What you should do> Only the lines below starting at the one containing "Task: estimate the r2SCAN+D3(BJ)" and ending at the one containing "A: The formation energy per atom is -0.26" belong in the answer, each copied exactly.

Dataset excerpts

· · ·

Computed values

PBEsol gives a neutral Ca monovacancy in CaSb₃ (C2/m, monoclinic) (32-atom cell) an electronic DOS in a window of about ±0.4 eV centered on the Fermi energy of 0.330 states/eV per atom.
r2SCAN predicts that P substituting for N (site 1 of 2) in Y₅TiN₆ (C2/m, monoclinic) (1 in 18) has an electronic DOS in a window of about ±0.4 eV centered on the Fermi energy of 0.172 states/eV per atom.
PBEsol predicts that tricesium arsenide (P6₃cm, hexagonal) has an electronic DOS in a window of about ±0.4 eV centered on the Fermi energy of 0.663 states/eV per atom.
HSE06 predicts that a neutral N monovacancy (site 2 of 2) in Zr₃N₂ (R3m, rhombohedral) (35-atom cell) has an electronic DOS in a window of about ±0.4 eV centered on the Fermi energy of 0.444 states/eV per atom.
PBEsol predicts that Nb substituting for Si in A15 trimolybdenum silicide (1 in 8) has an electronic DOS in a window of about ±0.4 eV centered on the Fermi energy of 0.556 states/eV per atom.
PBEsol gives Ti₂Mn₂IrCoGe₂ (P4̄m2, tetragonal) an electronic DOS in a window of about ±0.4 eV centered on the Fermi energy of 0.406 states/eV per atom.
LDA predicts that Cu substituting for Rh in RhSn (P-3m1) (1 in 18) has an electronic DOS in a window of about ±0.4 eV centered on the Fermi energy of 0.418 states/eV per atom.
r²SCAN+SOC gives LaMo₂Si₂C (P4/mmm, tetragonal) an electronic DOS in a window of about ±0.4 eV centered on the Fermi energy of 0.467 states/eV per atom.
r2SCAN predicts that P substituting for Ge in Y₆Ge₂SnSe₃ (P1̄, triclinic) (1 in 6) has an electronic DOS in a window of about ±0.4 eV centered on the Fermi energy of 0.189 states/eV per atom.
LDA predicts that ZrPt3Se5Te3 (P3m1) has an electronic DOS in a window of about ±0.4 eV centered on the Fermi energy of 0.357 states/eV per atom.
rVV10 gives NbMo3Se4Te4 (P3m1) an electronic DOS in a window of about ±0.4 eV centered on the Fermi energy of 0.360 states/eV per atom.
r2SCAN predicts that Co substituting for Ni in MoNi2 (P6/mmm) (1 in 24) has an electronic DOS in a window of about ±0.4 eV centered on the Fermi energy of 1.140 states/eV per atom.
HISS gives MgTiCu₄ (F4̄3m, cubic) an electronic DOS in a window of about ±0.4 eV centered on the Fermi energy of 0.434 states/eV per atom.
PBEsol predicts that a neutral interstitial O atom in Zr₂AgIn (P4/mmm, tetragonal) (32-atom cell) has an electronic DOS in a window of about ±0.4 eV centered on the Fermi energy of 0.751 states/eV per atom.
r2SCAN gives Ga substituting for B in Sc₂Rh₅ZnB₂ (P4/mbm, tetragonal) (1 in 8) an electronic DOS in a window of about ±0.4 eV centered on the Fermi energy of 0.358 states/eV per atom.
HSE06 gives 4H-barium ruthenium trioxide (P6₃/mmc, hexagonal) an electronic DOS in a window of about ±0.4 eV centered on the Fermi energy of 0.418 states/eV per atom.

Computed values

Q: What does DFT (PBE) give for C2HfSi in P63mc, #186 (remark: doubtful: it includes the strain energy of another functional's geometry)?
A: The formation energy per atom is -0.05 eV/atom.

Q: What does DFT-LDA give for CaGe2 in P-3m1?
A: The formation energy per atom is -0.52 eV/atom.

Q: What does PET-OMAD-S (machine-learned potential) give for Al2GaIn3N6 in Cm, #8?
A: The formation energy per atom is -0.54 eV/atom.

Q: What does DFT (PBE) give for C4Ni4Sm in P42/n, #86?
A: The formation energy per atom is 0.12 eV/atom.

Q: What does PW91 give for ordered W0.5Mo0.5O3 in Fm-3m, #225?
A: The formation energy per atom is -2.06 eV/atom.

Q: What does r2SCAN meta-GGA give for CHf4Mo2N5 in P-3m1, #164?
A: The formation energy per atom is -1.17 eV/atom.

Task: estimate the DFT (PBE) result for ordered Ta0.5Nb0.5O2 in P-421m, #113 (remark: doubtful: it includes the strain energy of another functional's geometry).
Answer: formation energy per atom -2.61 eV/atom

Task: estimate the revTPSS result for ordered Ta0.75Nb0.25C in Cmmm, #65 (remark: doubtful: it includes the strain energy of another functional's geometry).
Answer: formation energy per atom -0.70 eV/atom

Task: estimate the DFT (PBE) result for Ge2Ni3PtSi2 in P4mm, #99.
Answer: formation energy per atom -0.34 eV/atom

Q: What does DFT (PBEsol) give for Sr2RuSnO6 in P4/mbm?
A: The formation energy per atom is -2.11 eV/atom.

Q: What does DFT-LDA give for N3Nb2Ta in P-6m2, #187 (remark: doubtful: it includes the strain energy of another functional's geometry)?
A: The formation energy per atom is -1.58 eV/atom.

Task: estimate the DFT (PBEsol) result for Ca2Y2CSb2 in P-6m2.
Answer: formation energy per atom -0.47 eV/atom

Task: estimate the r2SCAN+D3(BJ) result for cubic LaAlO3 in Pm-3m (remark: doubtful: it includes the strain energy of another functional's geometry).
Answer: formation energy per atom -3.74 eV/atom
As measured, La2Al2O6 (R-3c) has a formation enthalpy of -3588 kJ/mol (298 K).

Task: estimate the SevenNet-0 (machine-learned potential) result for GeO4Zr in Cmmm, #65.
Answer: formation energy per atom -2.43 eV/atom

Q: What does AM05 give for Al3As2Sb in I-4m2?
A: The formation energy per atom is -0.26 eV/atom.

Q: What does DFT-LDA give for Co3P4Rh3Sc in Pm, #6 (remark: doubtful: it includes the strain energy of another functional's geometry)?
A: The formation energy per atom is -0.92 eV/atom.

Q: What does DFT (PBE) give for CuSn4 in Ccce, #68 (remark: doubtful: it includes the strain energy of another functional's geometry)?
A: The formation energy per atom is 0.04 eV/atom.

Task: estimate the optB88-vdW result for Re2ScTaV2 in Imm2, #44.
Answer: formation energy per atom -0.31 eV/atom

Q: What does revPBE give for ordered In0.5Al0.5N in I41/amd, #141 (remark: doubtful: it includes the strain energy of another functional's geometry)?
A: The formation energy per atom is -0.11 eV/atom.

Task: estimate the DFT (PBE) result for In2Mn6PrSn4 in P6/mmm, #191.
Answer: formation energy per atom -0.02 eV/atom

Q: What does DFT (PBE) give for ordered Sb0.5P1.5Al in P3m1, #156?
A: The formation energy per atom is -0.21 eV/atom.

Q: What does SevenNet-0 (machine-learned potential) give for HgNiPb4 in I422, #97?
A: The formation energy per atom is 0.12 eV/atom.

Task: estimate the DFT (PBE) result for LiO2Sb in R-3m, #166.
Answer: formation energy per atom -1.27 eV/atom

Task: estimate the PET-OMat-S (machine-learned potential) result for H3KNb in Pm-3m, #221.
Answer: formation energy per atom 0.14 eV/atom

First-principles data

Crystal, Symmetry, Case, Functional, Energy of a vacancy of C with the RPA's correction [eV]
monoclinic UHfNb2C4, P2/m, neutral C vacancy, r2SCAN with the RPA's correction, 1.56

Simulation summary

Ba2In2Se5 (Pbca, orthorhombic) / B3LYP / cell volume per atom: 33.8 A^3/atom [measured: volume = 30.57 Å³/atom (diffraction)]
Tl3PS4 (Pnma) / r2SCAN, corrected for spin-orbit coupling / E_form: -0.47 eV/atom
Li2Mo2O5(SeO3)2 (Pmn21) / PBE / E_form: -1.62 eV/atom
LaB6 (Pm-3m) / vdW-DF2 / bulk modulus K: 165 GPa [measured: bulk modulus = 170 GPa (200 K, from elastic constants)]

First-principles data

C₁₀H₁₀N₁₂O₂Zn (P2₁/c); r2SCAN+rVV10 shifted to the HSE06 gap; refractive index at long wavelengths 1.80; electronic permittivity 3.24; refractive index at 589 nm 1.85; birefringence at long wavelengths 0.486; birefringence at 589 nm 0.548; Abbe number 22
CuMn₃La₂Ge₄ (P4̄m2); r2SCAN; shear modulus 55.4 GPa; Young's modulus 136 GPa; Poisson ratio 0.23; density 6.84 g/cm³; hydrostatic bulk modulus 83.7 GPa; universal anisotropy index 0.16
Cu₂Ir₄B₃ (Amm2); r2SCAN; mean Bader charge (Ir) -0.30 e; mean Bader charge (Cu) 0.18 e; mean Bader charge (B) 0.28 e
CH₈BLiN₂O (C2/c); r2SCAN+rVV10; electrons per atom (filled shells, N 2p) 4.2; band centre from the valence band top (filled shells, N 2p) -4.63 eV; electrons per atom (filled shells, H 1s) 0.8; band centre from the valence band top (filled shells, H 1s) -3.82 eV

· · ·

Result for this exercise>
Task: estimate the r2SCAN+D3(BJ) result for cubic LaAlO3 in Pm-3m (remark: doubtful: it includes the strain energy of another functional's geometry).
Answer: formation energy per atom -3.74 eV/atom
As measured, La2Al2O6 (R-3c) has a formation enthalpy of -3588 kJ/mol (298 K).

Task: estimate the SevenNet-0 (machine-learned potential) result for GeO4Zr in Cmmm, #65.
Answer: formation energy per atom -2.43 eV/atom

Q: What does AM05 give for Al3As2Sb in I-4m2?
A: The formation energy per atom is -0.26 eV/atom.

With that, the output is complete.